Confidentiality is a duty for the professional to keep information you share with them private, and different professions have different sources of authority for such a requirement. In other words, confidentiality is rooted in the obligations of the professional, not necessarily in a right of the client.
Privilege, however, is a right that is granted only in particular situations. In this context when we are discussing privilege we are referring to a right, conferred by the government, to exclude certain information from being admitted in a court proceeding. This could mean, for example, that if a privilege applied you could prevent the professional from testifying in court. Privilege is a right rooted in the relationship between the professional and the client, and is typically owned by the client.
Is the information you share with an Attorney or Mediator confidential?
Any information you share with a mediator or attorney should be kept confidential by that professional, but a mediator may not have the same ethical requirements depending on their profession. A mediator who holds a license in a field other than law (such as a social work license) will likely have similar ethical requirements as a lawyer for keeping information you provide to them private. An attorney, when acting as a mediator or in an advocate role, has ethical requirements outlined by their licensing authority.
Either way a mediator or attorney should not be sharing your confidential information, but if you have questions about how they view that duty you should ask in the initial consultation before you hire them.
Is your information protected by a privilege when meeting with an Attorney?

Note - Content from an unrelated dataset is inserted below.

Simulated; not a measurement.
{"formula": "CdIn4As4S", "space_group": "R3m", "property": "surface energy and band edges", "of": {"face": "(1 0 -1 4)", "terminations": ["half a plane of CdAs, with InAs at 0.70 Å and InAs at 1.43 Å beneath it as cut", "half a plane of CdAs, with InAs at 0.71 Å and InS at 1.44 Å beneath it as cut"]}, "method": {"name": "r²SCAN+rVV10 on a slab", "program": "dft"}, "notes": ["The cut leaves half of one plane on each side, and a face that ends in a whole plane can have very different values.", "The cut breaks 7.8 In–As (2.61 to 2.65 Å), 1.9 Cd–S (2.62 Å) and 0.6 Cd–As (2.59 Å) bonds per nm², for the two new faces together.", "The slab's two sides differ, so its energy and stress are their means, and any pair of numbers is in the order of the terminations.", "The slab is bare and stoichiometric. A learned potential (PET-OMat) chose its cut."], "caution": "Some of these results are doubtful; see the notes after them.", "structure": {"cell": {"a": 4.275, "c": 52.262}, "sites": [["Cd", "3a", 0, 0, 0], ["In", "3a", 0, 0, 0.1996], ["In", "3a", 0, 0, 0.3983], ["In", "3a", 0, 0, 0.6003], ["In", "3a", 0, 0, 0.7988], ["As", "3a", 0, 0, 0.1489], ["As", "3a", 0, 0, 0.5496], ["As", "3a", 0, 0, 0.7481], ["As", "3a", 0, 0, 0.9504], ["S", "3a", 0, 0, 0.3504]], "relaxed_in": "r²SCAN+rVV10", "starting_structure": "a calculated one from the Materials Project", "slab": {"atoms": 100, "thickness_A": 17.8, "surface_cell": {"a": 8.55, "b": 18.11, "gamma": 90.0}}}, "values": {"mean_surface_energy_J_per_m2": null, "ionisation_energy_eV": null, "electron_affinity_eV": null}, "ground_state": {"method": "r²SCAN+rVV10", "program": "dft", "energy_above_hull_meV_per_atom": 13, "magnetic_order": "none"}, "notes_on_the_results": {"notes": ["As cut, the slab seems to have an electric field inside, from a polar cut or from charge that passes between its sides, and it wasn't relaxed. Another termination of this face needn't have one. Such a field tilts a slab's levels, and makes its energy depend on its thickness. So its figures are unreliable, and none is given as a value.", "The remaining notes are on the crystal's structure and ground state.", "In r²SCAN+rVV10, a gap as narrow as this crystal's is often half the real one, or less."], "on_the_method": {"known_error": "None applies, since it gives no value."}}, "run_times": {"this_property": ["The learned potential PET-OMat, first guess at the structure, which DFT may not use (10 atoms): 10 s on 4 vCPUs (AMD EPYC).", "The learned potential PET-OMat, screening and relaxations of candidate slabs, 4 runs (at most 128 atoms): from 32 s (1 face) to 3.7 min (14 faces) on 16 vCPUs (Intel Xeon), summing to 6.8 min.", "r²SCAN+rVV10 relaxation in a fixed cell, 4 runs (6 k-points, cell with vacuum): from 83 s (50 atoms, 4 steps) to 3.4 min (80 atoms, 6 steps) on 16 vCPUs (AMD EPYC), summing to 8.9 min.", "r²SCAN+rVV10 single point, 24 runs: from 19 s (10 atoms, 112 k-points) to 11 min (100 atoms, 28 k-points, cell with vacuum) on 16 vCPUs (AMD EPYC), summing to 89 min.", "r²SCAN+rVV10 single point (10 atoms, 128 k-points): 36 s on 4 vCPUs (AMD EPYC).", "r²SCAN+rVV10 single point with band energies, 2 runs (80 atoms, cell with vacuum): 4.7 min (7 k-points, bands at 15 k-points) and 5.5 min (8 k-points, bands at 17 k-points) on 16 vCPUs (AMD EPYC).", "r²SCAN+rVV10 single point with band energies, 2 runs (10 atoms, bands at 1 k-point): 11 s (64 k-points) and 13 s (100 k-points) on 4 vCPUs (AMD EPYC).", "HSE06 single point (10 atoms, 64 k-points): 31 s on 16 vCPUs (AMD EPYC).", "HSE06 single point with band energies (10 atoms, 64 k-points, bands at 3 k-points): 47 s on 16 vCPUs (AMD EPYC).", "HSE06 single point (50 atoms, 3 k-points, cell with vacuum): 27 min on 16 vCPUs (AMD EPYC).", "HSE06 single point (50 atoms, 4 k-points, cell with vacuum): 35 min on 32 vCPUs (AMD EPYC).", "Together these used 57 vCPU-hours.", "These runs were for 8 cuts of its faces together."]}}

The private communications that you have with an attorney are protected by the attorney-client privilege, unless another person is present (or you are planning a crime together):
What is the attorney-client privilege?Attorney-client privilege is the right of clients to refuse to disclose confidential communications with their lawyers, or to allow their lawyers to disclose them. The attorney-client privilege is viewed as fundamental to preserve the constitutionally based right to effective assistance of legal counsel, in that lawyers cannot function effectively on behalf of their clients without the ability to communicate with them in confidence.
Why is the attorney-client privilege important?The attorney-client privilege is the bedrock of the client’s constitutionally based right to effective assistance of counsel. From a practical standpoint, it plays a key role in helping clients, including companies, to act legally by permitting them to seek guidance on what the law allows and requires and how to conform their conduct to the law. In addition, the privilege allows organizations such as corporations to investigate past conduct by corporate officers and employees, to identify shortcomings and remedy problems as soon as possible, by ensuring that the client can communicate fully with the investigating lawyer without risk of public exposure. That benefits the corporations, the investing community and society-at-large.
Is your information protected by a privilege when meeting with a Mediator?
The attorney-client privilege does not apply to mediator meetings, even if the mediator is an attorney as well. There are, however, separate privilege protections offered in mediation in some states. For instance, in Massachusetts there is a statute that provides for a mediator privilege so long as certain requirements are met:
All memoranda, and other work product prepared by a mediator and a mediator’s case files shall be confidential and not subject to disclosure in any judicial or administrative proceeding involving any of the parties to any mediation to which such materials apply. Any communication made in the course of and relating to the subject matter of any mediation and which is made in the presence of such mediator by any participant, mediator or other person shall be a confidential communication and not subject to disclosure in any judicial or administrative proceeding; provided, however, that the provisions of this section shall not apply to the mediation of labor disputes.
For the purposes of this section a “mediator” shall mean a person not a party to a dispute who enters into a written agreement with the parties to assist them in resolving their disputes and has completed at least thirty hours of training in mediation and who either has four years of professional experience as a mediator or is accountable to a dispute resolution organization which has been in existence for at least three years or one who has been appointed to mediate by a judicial or governmental body.